=== Source text ===

27 Replies to “Writers Guild Strike: Which side are you on?”

  1. Really though? This poll will most likely be biased. Who is more likely to visit a blog – a writer. Who is more likely to support writers… oh, I don’t know, a writer?!
    I mean, I support the strike, but seriously – there’s more to life, man. Can’t we blog about something ELSE ??

  2. Reason agrees with the Militant Angeleno. Both sides of the argument are producing crap, and neither side is deserving of my money at this point.

  3. I support them, they are the ones coming up with what that million dollar actor is saying. Yet get paid much less. all they are asking for is 4 more cents on DVD sales.

  4. Hey, nobody said the other fools involved in the bullshit parade were paid equally, too. Actors are over paid, producers full of the hot air that is their egos, crew work a tonne of hours, get treated like shit and get paid very well – so everyone involved is making more than your average joe with a Masters Degree, yet the quality of work being produced by this huge, overblown and overpaid team (writers included) is still CRAP.

    EVERYONE in the “industry” needs a reality check.

  5. reason made me laugh. Me, a writer! I don’t profess to be one. I’m just some gabacho they recruited so I’d quit tormenting the legitimate writers here.

    I beg to differ, many writers do some amazing things, you need to get past the networks to see it. Network TV has its blinders and guiderails up really high that unfortunately limits what is out there. Step off to the side and see what some of them do in the indy realm. Then retract your thoughts.

===

Problem description: In the comment thread above, how much more on DVD sales does one commenter say the writers are asking for?

=== Provided data ===

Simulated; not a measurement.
{"formula": "Ca3Pt2In", "space_group": "Immm", "property": "electric field gradients and quadrupole couplings", "method": {"name": "r²SCAN", "program": "our DFT code", "known_error": "In our tests on 74 crystals, 83 quadrupole couplings of various elements lay typically 10% from the measured ones, and within 25% four times in five, though small ones can be far off."}, "notes": ["The gradients are for atoms at rest. Vzz is the tensor's principal value of largest size. A coupling is the size of eQVzz/h, for the isotope's tabulated quadrupole moment Q (Stone, IAEA, INDC(NDS)-0833, 2021). A site's number counts its element's sites in the structure's order. The gradients are calculated with harder PAW data than usual, which can change the gradients at elements other than Pt by about a tenth.", "Spin–orbit coupling is left out, which can move the gradients at and beside Pt and In. In our tests it moved some heavy elements' by next to nothing, and Bi's in Bi₂Se₃ by over half.", "The gradient at Pt is what is left of large parts that cancel. In our repeats of gradients over 0.3 × 10²¹ V/m² that passed our other checks, our DFT code's and VASP's sizes differed by over a quarter at 3 of 36 sites of Pd and 12 of 55 of Pt."], "caution": "Some of these results are doubtful; see the notes after them.", "values": {"sites": {"Ca1": {"Vzz_1e21_V_per_m2": -2.58, "asymmetry": 0.41, "isotope": "43Ca", "quadrupole_coupling_size_MHz": 2.54, "highest_NQR_line_MHz": 0.535}, "Ca2": {"Vzz_1e21_V_per_m2": -0.53, "asymmetry": 0.9, "isotope": "43Ca", "quadrupole_coupling_size_MHz": 0.522, "highest_NQR_line_MHz": 0.102}, "In": {"Vzz_1e21_V_per_m2": 0.91, "asymmetry": 0.42, "isotope": "115In", "quadrupole_coupling_size_MHz": 17.0, "highest_NQR_line_MHz": 2.8}}}, "structure": {"cell": {"a": 4.24, "b": 4.501, "c": 15.339}, "sites": [["Ca", "2a", 0, 0, 0], ["Ca", "4j", 0.5, 0, 0.3204], ["Pt", "4j", 0.5, 0, 0.1271], ["In", "2c", 0.5, 0.5, 0]], "relaxed_in": "r²SCAN", "starting_structure": "a calculated one from the Alexandria database"}, "ground_state": {"method": "r²SCAN", "program": "our DFT code", "energy_above_hull_meV_per_atom": 104, "magnetic_order": "none"}, "notes_on_the_results": {"notes": ["By Löwdin's projections, Pt's d orbitals hold 9.23 electrons, and dxy + dx²−y² − (dxz + dyz)/2 − dz² is +0.03, with z along the axis of Vzz. These counts move charge from anions to cations, so they compare only between sites with like neighbours, and to about 0.03 electron. A positive imbalance makes Vzz more positive, but uneven p orbitals, which aren't counted, often outweigh it.", "At Ca1, Ca2 and In, a coarser mesh of k-points may change the gradient by up to a quarter, or by 0.04 × 10²¹ V/m² where it is small.", "Where the asymmetry is near 1, Vzz's sign and axis say little."]}, "run_times": {"this_property": ["Our DFT code, r²SCAN single point with electric field gradients, 2 runs (6 atoms, 800 eV cutoff): 15 s (1,536 k-points) and 41 s (3,087 k-points) on 16 vCPUs (AMD EPYC).", "Our DFT code, r²SCAN single point (6 atoms, 576 k-points): 32 s on 4 vCPUs (Intel Xeon).", "Together these used 17 vCPU-minutes."]}}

===

Task answer: 4 more cents